Column | Mother with child

My booster, I’m losing count, I have to get near the Kraaiennest metro station in Amsterdam-Zuidoost. In other words, the Bijlmer, as it is still popularly called. It is almost at the end of the metro line from Central Station to Gaasperplas, but the journey time is not too bad – just over twenty minutes.

It is remarkably quiet in the afternoon in the GGD building, I can walk straight to the injection site. I am used to that differently with previous injections in the RAI. Where are my contemporaries? “It was still quite busy this morning,” says the GGD employee. Then she notes: “You come from afar.”

That’s how it feels, because compared to the city center of Amsterdam, you end up in a different world here. As a white Amsterdammer you suddenly belong to a clear minority and you realize that this makes you stand out. The environment looks chilly and unapproachable with the towering blocks of flats around a characterless shopping center. I had been there many times, but never for long.

Last year, the neighborhood was discredited when a 2-year-old toddler was hit by a stray bullet during a shooting at the metro station. There had been more violent incidents since 2019: an exploded hand grenade at a shop, a liquidation, violence between youth gangs. Local residents demonstrated against the violence, Mayor Halsema spoke of structural nuisance with a lot of drug-related crime.

On such a weekday afternoon there is nothing to notice for an outsider. The residents stroll along the shops, around the Taibah Mosque on the Karspeldreef, one of the most striking buildings in Southeast, there is peace.

Southeast is still by far the poorest part of Amsterdam. “Many children go to school here with an empty stomach,” said Jerry Afriyie, foreman of Kick Out Zwarte Piet and Bijlmer resident, last year. de Volkskrant. “Their life does not resemble that of other Dutch children. They grow up in inequality. As a result, young people and young adults become sensitive to these gangs.”

That poverty also remains largely invisible to the passer-by, but that will change on the return journey. The subway train at Kraaiennest station is about to leave when a young, dark woman, clad in a white cloak, squeezes in with a pram. There are plenty of free seats, but she prefers the seat next to an older, dark-skinned woman checking her cell phone.
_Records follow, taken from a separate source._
Simulation summary

intermetallic Mg3Rh2PtZn3 (P-62m, hexagonal) was studied in r2SCAN, where its DOS at the Fermi level (SOC included) equals 0.33 per eV per atom and its E_coh (SOC) equals 3.23 eV atom⁻¹.

VWB2 (vanadium tungsten boride) (Amm2, orthorhombic) was studied in r2SCAN, where its DOS at the Fermi level (SOC included) equals 0.42 per eV per atom and its E_coh (SOC) equals 6.84 eV atom⁻¹.

intermetallic Pd6PtIn2 (Fmmm, orthorhombic) was studied in r2SCAN, where its DOS at the Fermi level (SOC included) equals 0.46 per eV per atom.

NaRe2O2Cl6 (Immm) was studied in r2SCAN+rVV10, where its DOS at the Fermi level (SOC included) equals 0.23 per eV per atom.

intermetallic HfNb2Mn3 (P4/mmm, tetragonal) was studied in r2SCAN, where its DOS at the Fermi level (SOC included) equals 0.63 per eV per atom and its E_coh (SOC) equals 4.73 eV atom⁻¹.

Within r2SCAN, intermetallic Mg6Rh2Au (P-3m1, trigonal) is found to have a DOS at the Fermi level (SOC included) of 0.45 per eV per atom.

Within r2SCAN, intermetallic ScPd8Sn2 (Immm, orthorhombic) is found to have a DOS at the Fermi level (SOC included) of 0.33 per eV per atom.

CsPa2S5 (cesium protactinium sulfide) (Immm, orthorhombic) was studied in r2SCAN+rVV10, where its DOS at the Fermi level (SOC included) equals 0.70 per eV per atom.

Within r2SCAN, ScTiSnC (scandium titanium tin carbide) (P63mc, hexagonal) is found to have a DOS at the Fermi level (SOC included) of 0.29 per eV per atom.

Within r2SCAN, intermetallic Ir2PdZn8 (Immm, orthorhombic) is found to have a DOS at the Fermi level (SOC included) of 0.30 per eV per atom.

Sc3IBr7 (Cm) was studied in r2SCAN+rVV10, where its DOS at the Fermi level (SOC included) equals 0.40 per eV per atom.

Within r2SCAN, intermetallic ZrTaNb2Co2 (Fmm2, orthorhombic) is found to have a DOS at the Fermi level (SOC included) of 0.94 per eV per atom and an E_coh (SOC) of 5.94 eV atom⁻¹.

NiSbP (P213) was studied in r2SCAN, where its DOS at the Fermi level (SOC included) equals 0.24 per eV per atom.

BiSb5 (bismuth antimonide) (Cc, monoclinic) was studied in r2SCAN+rVV10, where its DOS at the Fermi level (SOC included) equals 0.03 per eV per atom.

Within r2SCAN, intermetallic Ag3Au2Ga (Pmm2, orthorhombic) is found to have a DOS at the Fermi level (SOC included) of 0.25 per eV per atom.

Within r2SCAN, hexagonal diamond tin is found to have a DOS at the Fermi level (SOC included) of 0.02 per eV per atom.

1. one Sb atom on a free-standing octahedral (1T) ZrS2 monolayer missing one S atom from its upper face, relaxed adsorption geometry, approach from above: r2SCAN+rVV10 QTAIM charge of Sb -0.60 e, μ_Sb (Hirshfeld) 0.51 μB, total magnetic moment 1 μB, minimum Sb–Zr separation 2.98 Å
2. hexagonal In2Bi in P6_3/mmc, no. 194, geometry optimized at the r²SCAN level: HSE06 + Boltzmann transport with a constant relaxation time (remark: the same calculation in r2SCAN missed its lab check on Hall coefficients for a constant mean free path; without dispersion, so weakly bound layers or chains may lie too far apart; a component's sign depends on the scattering that is assumed) low-field Hall coefficient R_0 for H ∥ a at T = 295 K -3.42 ×10⁻¹⁰ m³/C, weak-field ordinary Hall constant at 295 K for a c-axis field (positive if hole-like) 0.676 ×10⁻¹⁰ m³/C, low-field ordinary Hall constant at 295 K, averaged over field directions (positive if hole-like) -2.06 ×10⁻¹⁰ m³/C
When Cs2TeSe2 (Cmc21) is calculated with revPBE (remark: doubtful: it includes the strain energy of another functional's geometry), the ΔH_mix relative to Cs2Te3 (Cc) and Cs2Se3 (Cc) is -39.98 meV per atom.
At the MACE-MPA-0 (machine-learned potential) level, NbSrO₂Se in P4/mmm (remark: without LO-TO splitting) shows a highest Γ-point phonon frequency of 367 cm-1.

r2SCAN meta-GGA gives NiAs-type ScTe (P63/mmc, #194) (-2.4% uniaxial strain along [0001]) a volume of 25.7 Å³/atom.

- BaZnSe2 (P42/m): r²SCAN+rVV10 average electron effective mass 0.34 m_0
- Fe5Al3 (Im-3m, No. 229): DFT-r2SCAN zz component of the Al electric-field-gradient tensor in its principal axis system -1.11 ×10²¹ V/m², EFG asymmetry parameter η at the Al site 0.00, unsigned quadrupole coupling constant (QCC) of Al 3.94 MHz, highest NQR transition frequency for Al 1.18 MHz
- La2IrAu3Ga4 (P-4m2, No. 115): DFT-r2SCAN interband part of Im ε(ω) at a photon energy of 0.5 eV 91, interband part of Im ε(ω) at a photon energy of 0.75 eV 61, interband part of Im ε(ω) at a photon energy of 1 eV 35, interband part of Im ε(ω) at a photon energy of 1.25 eV 25, interband part of Im ε(ω) at a photon energy of 1.5 eV 19, interband part of Im ε(ω) at a photon energy of 2 eV 18
- Cr3CoRh4 (I4/mmm, No. 139): DFT-r2SCAN bulk modulus B_0 194 GPa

Q: What does r²SCAN give for monoclinic Zn2Mg3As4 (C2/m)?
A: The volume-normalized absorption cross section of a small nanosphere in water (400–700 nm) is 4.1 μm²/μm³ and the volume-normalized absorption cross section of a small nanosphere in water (700–1350 nm) is 1.9 μm²/μm³.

Simulation summary

Crystal  System  Functional  Remark  Initial-state O 1s core-level binding energy shift relative to the O average in the defect-free film [eV]  O 1s binding energy shift in the initial-state approximation, relative to the same atom without the defect [eV]
amorphous InGaZnO$_{4}$  O atom (bonded to 1 In and 3 Zn; to 2 In and 1 Zn without the defect; 3.42 Å from the defect) at interstitial H (charge -1; as a hydroxyl; nearest metals Ga at 2.5 Å, Zn at 2.7 Å, In at 3.0 Å, In at 3.2 Å and Zn at 3.6 Å)  r²SCAN  not checked against measurements; a learned potential made the glass; metals trap two of the electrons, and in HSE06 such forms are almost never as stable as charge +1; includes a lasting rearrangement of the glass; without the cell's charged background, about 0.2 eV higher per unit of positive charge; with the core hole its sign may differ  -0.28  -0.04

Computed values

With DFT-r2SCAN, we obtain for the Zr$_{3}$MgN (111) surface in Pm$\bar{3}$m, no. 221 (terminated by N over MgZr$_{3}$ and, on the other side, terminated by MgZr$_{3}$ over N) a surface energy γ̄ (mean of top and bottom surfaces) of 1.91 J m⁻² and an average isotropic surface stress (positive = tensile) of 0.1 N/m. With r2SCAN with HSE06 band edges, we obtain for O vacancy in Bi6O8S in R-3 (site 6c at 0 0 0.4) (remark: further charges may be stable; The perfect crystal gains by a distortion that a defect or a carrier set off in another calculation, so it is probably unstable at 0 K, and these numbers are for the undistorted form) a (+2/0) transition level above the valence band of 2.37 eV and a (+2/0) transition level below the conduction band of 0.53 eV. Calculations on a self-trapped hole (STH) in Nb$_{3}$KO$_{8}$ in Cmcm, no. 63 with DFT-r2SCAN yield a stabilisation energy of the self-trapped state of 0.75 eV, an energy level above the valence band maximum of 1.91 eV, a lattice distortion energy of 1.16 eV and a migration barrier of 0.21 eV. Calculations on nickel hopping between interstitial positions in monoclinic HfO$_{2}$ (doubly positive) with DFT-r2SCAN (remark: At the highest saddle the closed shell isn't the lowest electronic state; If the spin changes on the way, to 2 unpaired electrons, the barrier in r2SCAN could be as low as 3.27 eV; If the spin changes on the way, to 2 unpaired electrons, the barrier in HSE06 could be as low as 3.10 eV) yield an E$_{m}$ in the (1 0 0) plane of 3.84 eV and an upper bound on the 3D migration barrier of 4.18 eV. With DFT-HSE06, we obtain for the (110) surface of spinel MnFe2O4 in Fd-3m (ending in half a plane of Fe over O, from the bulk band edges) an IP of 6.05 eV. Calculations on the CaN$_{2}$ (110) surface in I4/mmm, no. 139 (terminated by CaN$_{2}$ over CaN$_{2}$) with DFT-r2SCAN yield an outward shift δz of outer Ca atoms with respect to mid-slab of -0.10 Å and an outward shift δz of outer N atoms with respect to mid-slab of 0.02 Å. Calculations on a pair made of a missing tin atom and indium on the tin site in α-SnO in P4/nmm, no. 129 with DFT-HSE06 (remark: shallow levels aren't counted) yield a maximum stable charge of -1 e and a minimum stable charge of -3 e. With DFT-r2SCAN, we obtain for the rhombohedral YOF (0001) surface (terminated by F over Y) an outward shift δz of outer F atoms with respect to mid-slab of -0.01 Å.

| formula | space group | theory | reflectance (450 nm) [%] | reflectance (550 nm) [%] | reflectance (633 nm) [%] | reflectance (650 nm) [%] |
|---|---|---|---|---|---|---|
| monoclinic TaW5 | C2/m | DFT (r2SCAN) | 52 | 54 | 57 | 57 |
| tetragonal Ca2Sc4As3O2 | I4/mmm | DFT (r2SCAN) | 27 | 20 | 18 | 19 |
| tetragonal La3Ru2B2N3 | I4/mmm | DFT (r2SCAN) | 35 | 42 | 50 | 51 |
| orthorhombic CuAsTe | Pnma | DFT (r2SCAN) | 40 | 39 | 40 | 39 |
| orthorhombic KTl2Sb | Cmcm | r²SCAN+rVV10 | 56 | 49 | 45 | 44 |
| monoclinic Zr4PTe5 | C2/m | r²SCAN+rVV10 | 33 | 43 | 50 | 50 |
| tetragonal Y5NiIr4 | P4/mmm | DFT (r2SCAN) | 32 | 48 | 61 | 63 |
| orthorhombic SmAuAs2 | Pnma | DFT (r2SCAN) | 50 | 52 | 49 | 49 |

First-principles data

* one Ti atom on free-standing monolayer 1H-MoSe2 with two neighbouring empty Se columns: rev-vdW-DF2 on r2SCAN+rVV10 geometries (remark: not checked against measurements; leaving the opening costs more) barrier to pass through the sheet from where it lands 0.88 eV, barrier to pass through the sheet from its deepest site 0.81 eV
* one rhodium atom on free-standing graphene with a six-atom hole (one ring) whose 6 rim atoms each carry one fluorine atom: r2SCAN+rVV10 (remark: not checked against measurements; a trap on the path costs more to leave) barrier to pass through the sheet from where it lands 1.58 eV
* one Cu atom on free-standing monolayer 1T-ZrS2 with two S vacancies, one in each face and as close as they can be: RPBE on r2SCAN+rVV10 geometries (remark: not checked against measurements; the empty opening is metastable) barrier to pass through the sheet from where it lands 0.99 eV
* one cesium atom on free-standing graphene with a six-atom hole (one ring) whose 6 rim atoms each carry one fluorine atom: RPBE on r2SCAN+rVV10 geometries (remark: not checked against measurements) barrier to pass through the sheet from where it lands 3.15 eV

First-principles data

- TiAlAs(010) slab (Fdd2), 8.9 Å thick: PBE mean density of states in a window of roughly ±0.2 eV centred on EF 0.817 states/eV per atom
- Hf2CuAl3(010) slab (Cm), 6.4 Å thick: PBEsol mean density of states in a window of roughly ±0.2 eV centred on EF 0.712 states/eV per atom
First-principles data

[ωB97X-D3(BJ)] gaseous Si2H5(NiPr2)⁻, doublet, anion of: (diisopropylamino)disilane (remark: the ion is at best metastable): SiH3 group Hirshfeld spin population = 0.50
First-principles data

Sr₂La₄Sn₃O₂ (I4/mmm, No. 139)
functional: HSE06
theoretical E_gap (HOMO-LUMO): 0.000 eV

Q: What does GGA-PBEsol give for Sn5Ge2Si3 [Imm2]?
A: The bulk modulus is 56 GPa.

Task: estimate the GGA-PBEsol result for InAl5N4P2 [R3].
Answer: bulk modulus 112 GPa

Q: What does PET-OMAD-S (machine-learned potential) give for BAl4As4Sb [Imm2]?
A: The bulk modulus is 70 GPa.

Task: estimate the GGA-PBEsol result for TiSiTa2C4 [P2/m].
Answer: bulk modulus 289 GPa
PtPdSi2 (space group P2_1/m, monoclinic), -0.5% uniaxial strain along [100] by DFT (PBEsol) -> longest Pt–neighbour distance in the first coordination sphere 2.915 angstrom, ⟨ε⊥⟩ 0.158 %
Pt2PdNiSi4 (space group Pm, monoclinic), at 4 GPa by DFT (PBE) -> longest Pt–neighbour distance in the first coordination sphere 2.881 angstrom, volumetric change -2.247 %
PtCu5 (space group Cmmm, orthorhombic), -1% uniaxial strain along [001] by r2SCAN meta-GGA -> longest Pt–neighbour distance in the first coordination sphere 2.616 angstrom, ⟨ε⊥⟩ 0.412 %
Pt8GeSi7 (space group Pm, monoclinic), +1.5% biaxial strain in the (100) plane by DFT (PBEsol) -> longest Pt–neighbour distance in the first coordination sphere 3.023 angstrom, strain component in the direction normal to (100) -1.467 %
PtNi5 (space group Pmmm, orthorhombic), -3% uniaxial strain along [001] by DFT (PBE) -> longest Pt–neighbour distance in the first coordination sphere 2.602 angstrom, ⟨ε⊥⟩ 0.992 %
Pt4GeSi3 (space group Cmc2_1, orthorhombic), +0.5% biaxial strain in the (001) plane by r2SCAN meta-GGA -> longest Pt–neighbour distance in the first coordination sphere 3.052 angstrom, strain component in the direction normal to (001) -0.496 %
PtSn4 (space group Ccce, orthorhombic), -1.5% biaxial strain in the (001) plane by DFT-LDA -> longest Pt–neighbour distance in the first coordination sphere 2.764 angstrom, strain component in the direction normal to (001) 1.056 %
PdPtCo2O4 (space group C2/m), +1% uniaxial strain along [001] by DFT (PBE) -> longest Pt–neighbour distance in the first coordination sphere 2.003 angstrom, ⟨ε⊥⟩ -0.235 %
Pt7NiGe3Si5 (space group Pm, monoclinic), +2.4% biaxial strain in the (001) plane by DFT (PBEsol) -> longest Pt–neighbour distance in the first coordination sphere 3.001 angstrom, strain component in the direction normal to (001) -2.472 %
PtNiGe2 (space group Pmn2_1, orthorhombic) by DFT (PBEsol) -> longest Pt–neighbour distance in the first coordination sphere 2.887 angstrom
PtCu3Al6 (space group Pm, monoclinic), +2% uniaxial strain along [001] by DFT (PBEsol) -> longest Pt–neighbour distance in the first coordination sphere 2.949 angstrom, ⟨ε⊥⟩ -0.597 %
PtPd2NiSi4 (space group Pm, monoclinic), +3% uniaxial strain along [010] by DFT (PBEsol) -> longest Pt–neighbour distance in the first coordination sphere 2.834 angstrom, ⟨ε⊥⟩ -1.149 %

Computed values

With r²SCAN, we obtain for tetragonal Li4Au5 (I4/mmm, No. 139) a states at Fermi level with spin-orbit coupling of 0.19 per eV per atom. Calculations on monoclinic CaGaNbO5 (C2/c, No. 15) with r²SCAN yield a volume of 12.9 Å³ per atom. Calculations on hexagonal La3TcO6(BO3) (P63, No. 173) with r²SCAN yield an electron mass (in the ab plane) of 11 m_e. With r2SCAN+rVV10, we obtain for monoclinic C12H8Br2N2O2Ru (Pc, No. 7) a mean electron effective mass of 6.30 electron masses. With r2SCAN shifted to the HSE06 gap, we obtain for monoclinic Er5Ru2O12 (C2/m, No. 12) a refractive index at 589 nm (along c) of 2.19, a refractive index at 589 nm (perpendicular to the bc plane) of 2.45 and a refractive index at 589 nm (along b) of 2.75. Calculations on Zr2Mn2C3 (C2/m) with r²SCAN yield a log moment slope with log volume of 1.70 and a hydrostatic bulk modulus of 153 GPa. Calculations on trigonal SrLa2Mn3O9 (P-3m1, No. 164) with HSE yield a computed band gap of 0.00 eV. With HSE, we obtain for LiCaPaS4 (Imma) a computed least direct gap of 2.82 eV, a computed band gap with spin-orbit coupling of 2.66 eV and a computed least direct gap with spin-orbit coupling of 2.66 eV.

PtAg<sub>5</sub> (space group P4/mmm); DFT-PBEsol; density of states within about 0.4 eV of the Fermi level 0.386 states/eV per atom
Pb<sub>5</sub>SSe<sub>2</sub>Te<sub>2</sub> (space group C2/m), (0 1 0) slab, thickness t = 6.6 Å; DFT-r2SCAN; mean distance to the nearest neighbour 2.891 Å; distance between the film's outermost nuclei 4.606 Å; shortest distance between two atoms 2.667 Å
CaHOF (space group Pmn2<sub>1</sub>), (0 1 0) slab, thickness t = 11.1 Å; HISS; calculated band gap 7.51 eV
CrRh (space group P4/mmm), Pd substituting for Rh, 1 in 16; LAK; density of states within about 0.4 eV of the Fermi level 0.922 states/eV per atom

Simulation summary

Task: estimate the LAK on r2SCAN geometries result for an O atom (bonded to 2 In and 2 Zn; 3.19 Å from the defect) at an O vacancy holding one H (charge -1; as H on metal; the missing O was bonded to 2 In and 1 Zn; nearest metals In at 1.6 Å, In at 1.8 Å, Zn at 2.3 Å, In at 3.2 Å and In at 3.3 Å) in amorphous In-Zn-O with In:Zn = 1:1 (remark: such values missed their lab check; a learned potential made the glass; the structure isn't a minimum in HSE06; it may ionize in a larger cell; metals trap two of the electrons, and in HSE06 such forms are almost never as stable as charge +1; the sign means little, as η is near 1).
Answer: quadrupole coupling C_Q of ¹⁷O -1.75 MHz

Task: estimate the LAK on r2SCAN geometries result for an O atom (bonded to 1 In and 3 Zn; 3.80 Å from the defect) at an O vacancy (charge 0; the missing O was bonded to 3 In and 1 Ga; nearest metals In at 1.8 Å, In at 2.0 Å, In at 2.2 Å, Ga at 2.4 Å and Ga at 3.3 Å) in amorphous InGaZnO4 (remark: such values missed their lab check; a learned potential made the glass; the sign means little, as η is near 1).
Answer: quadrupole coupling C_Q of ¹⁷O 1.28 MHz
DFT results

With rev-vdW-DF2, we obtain for CO₂ (space group Pnma, no. 62) (under 1.5 GPa pressure) an average volume per atom of 12.7 Å³/atom. In experiments on CO2 (Pa-3) at ambient pressure, the volume is 14.82 Å³/atom (150 K, diffraction). Calculations on CaCoNiSiGe (space group P4mm) with PBEsol yield a formation energy per atom of -0.62 eV atom⁻¹. With vdW-DF2, we obtain for SrGeS₃ (space group Pm3̄m, no. 221) a lowest optical-branch frequency at the BZ center (negative for an imaginary mode) of -122.7 cm⁻¹. Calculations on Hf2AuAl (space group I4/mmm) with rSCAN yield a formation energy per atom of -0.43 eV atom⁻¹. Calculations on YGaPbSi (space group P4/mmm, no. 123) with PBEsol yield a C33 of 95.53 GPa, a C44 of 22.63 GPa, a Poisson's ratio (Hill) of 0.312, a longitudinal wave velocity of the polycrystalline aggregate of 3.701 km/s, a polycrystalline shear wave velocity of 1.934 km/s and a Θ_D (elastic) of 231.7 K. Calculations on CrSe (space group I4̄m2, no. 119) with HSE06 (remark: doubtful) yield a calculated E_g of 0.28 eV. With optB88-vdW, we obtain for RbYIn2Br6 (space group R3) (-0.8% biaxial strain in the (10-10) plane) a calculated E_g of 3.28 eV. Calculations on alpha-Ta (applied [001]–[110] shear of +2.25%) with r2SCAN+rVV10 yield a N(E) within ~0.2 eV of E_F of 1.283 states/eV per atom, an average electron speed at the Fermi level of 6.109 10⁵ m/s, a strain energy per atom of 2.036 meV/atom and a shear stress of 1.606 GPa.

r2SCAN on HSE06 geometries gives Ge on Al's site next to a vacancy of Al in α-Al2O3 (R-3c) (charge 0, spin 1, about C1 symmetry, nucleus: Al with 6 O at 1.79 to 2.04 Å, 1.94 Å from the atom with the most spin, mean of 2 alike) (remark: the ground state is unsure) a ²⁷Al C_Q of -2.42 MHz and an atomic spin population (Voronoi partitioning) of -0.006 electrons.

First-principles data

Cd1 Ge1 Na2 O4 [I-4, tetragonal] by r²SCAN → density 4.22 g/cm³, energy above competing phases 17 meV/atom, cohesive energy 4.07 eV/atom
Cl3 S1 Ta1 [P-1, triclinic], compare: mixture by LDA against the same mixture → energy in LDA above the mixture of its competing phases 39 meV per atom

We ran r2SCAN on Cd3Zn2Se2Te3 in R3m (+0.75% biaxial strain in the (0001) plane) and found that its E_strain is 0.927 meV per atom and its average of the two in-plane principal stresses (tension taken as positive) is 0.652 GPa.

When PtAg3 in Pm-3m (uniaxial strain ∥ [111]: +3%) is calculated with HSE06, the V/N is 17.1 Å3/atom.

We ran PET-OMAD-S+D3(BJ) (machine-learned potential) on KSbS2 in P-3m1 and found that its V/N is 24.5 Å3/atom.

We ran PBEsol on Zr4PdPtSi4 in C2/m and found that its density of states N(E) averaged over approximately EF ± 0.4 eV is 0.571 states/eV per atom, its isotropic shear modulus μ (Hill approximation) is 101.9 GPa, its Young's modulus (Voigt–Reuss–Hill average) is 255.1 GPa, its frequency of the highest optical mode at Γ in the computed cell is 452.8 cm-1, its ΔE_mix vs. Immm Zr2PtSi2 and Immm Zr2PdSi2 is -1.277 meV per atom and its Poisson's ratio (Voigt–Reuss–Hill average) is 0.252.

When N2S3O in Cc (P = 4 GPa) is calculated with MACE-MPA-0+D3(BJ) (machine-learned potential) (remark: doubtful: it relaxed to a cell whose proportions differ from the given one's by over 8%), the lowest ω_opt(Γ) (< 0 if imaginary) is 15.93 cm-1.

We ran HSE06 on SrLa in P-3m1 and found that its density of states N(E) averaged over approximately EF ± 0.2 eV is 1.104 states/eV per atom, its isotropic shear modulus μ (Hill approximation) is 7.61 GPa, its Young's modulus (Voigt–Reuss–Hill average) is 19.96 GPa, its c11 is 30.65 GPa, its c12 is 17.13 GPa and its c13 is 5.88 GPa.

When Sr4SeS3 in Pm-3m is calculated with r2SCAN, the V/N is 28.5 Å3/atom.

When Rb4PdPtH4 in Cmmm is calculated with r2SCAN+SOC, the formation energy from the elements is -0.31 eV/atom.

DFT results

Task: estimate the r2SCAN meta-GGA result for strontium nitrate (Sr(NO3)2) (Pa-3, No. 205).
Answer: mean surface energy of the equilibrium morphology 0.26 J/m^2, area fraction of the dominant facet family in the Wulff shape 69 %, Wulff shape flatness 1, elongation of the Wulff polyhedron 1, equilibrium morphology sphericity 0.92 and formation energy at a particle size of 5 nm -1.143 eV/atom

Q: What does r2SCAN meta-GGA give for Y3Ge2Sb (Pmmn, No. 59)?
A: The mean surface energy of the equilibrium morphology is 0.68 J/m^2, the area fraction of the dominant facet family in the Wulff shape is 59 %, the Wulff shape flatness is 1.42, the elongation of the Wulff polyhedron is 1.07, the equilibrium morphology sphericity is 0.83 and the formation energy at a particle size of 5 nm is -0.908 eV/atom.

Task: estimate the r2SCAN meta-GGA result for Li2AgNbSi4O12 (P21).
Answer: mean surface energy of the equilibrium morphology 0.33 J/m^2 and area fraction of the dominant facet family in the Wulff shape 81 %

Task: estimate the r2SCAN+U result for Ba2NiPtO6 (P-3m1, No. 164).
Answer: mean surface energy of the equilibrium morphology 0.76 J/m^2, area fraction of the dominant facet family in the Wulff shape 77 %, Wulff shape flatness 1, elongation of the Wulff polyhedron 3.33, equilibrium morphology sphericity 0.79 and formation energy at a particle size of 5 nm -1.734 eV/atom

Task: estimate the r2SCAN meta-GGA result for Th2Ta (I4/mcm, No. 140).
Answer: mean surface energy of the equilibrium morphology 1.31 J/m^2, Wulff shape flatness 1, elongation of the Wulff polyhedron 1.05, equilibrium morphology sphericity 0.98 and formation energy at a particle size of 5 nm 0.569 eV/atom

Task: estimate the r2SCAN meta-GGA result for natisite-type Na2TiGeO5.
Answer: mean surface energy of the equilibrium morphology 0.77 J/m^2, Wulff shape flatness 1.75, elongation of the Wulff polyhedron 1, equilibrium morphology sphericity 0.85 and formation energy at a particle size of 5 nm -2.352 eV/atom

Q: What does r2SCAN meta-GGA give for TiTaC2 (R-3m, No. 166)?
A: The mean surface energy of the equilibrium morphology is 1.70 J/m^2, the area fraction of the dominant facet family in the Wulff shape is 100 %, the Wulff shape flatness is 1, the elongation of the Wulff polyhedron is 1, the equilibrium morphology sphericity is 0.81 and the formation energy at a particle size of 5 nm is -0.728 eV/atom.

The women look at each other for a moment, the young woman laughs with the warmth that befits a familiar contact, and she pushes the pram in the direction of the other. They know each other, I suppose, they will start a chat. But then I notice the other woman shakes her head briefly and looks at her cell phone again. Not a word is exchanged. The young woman gets up and quickly moves away with her baby. She walks through the entire compartment and gets off at the next stop.

She must have been a beggar, I realize now. I only know mothers who beg with babies, usually on their arms, from abroad. In my mind, I see this woman transferring from one subway train to another for hours on end, always on the hunt for other mothers to endear and captivate with her child—an underground quest for grace.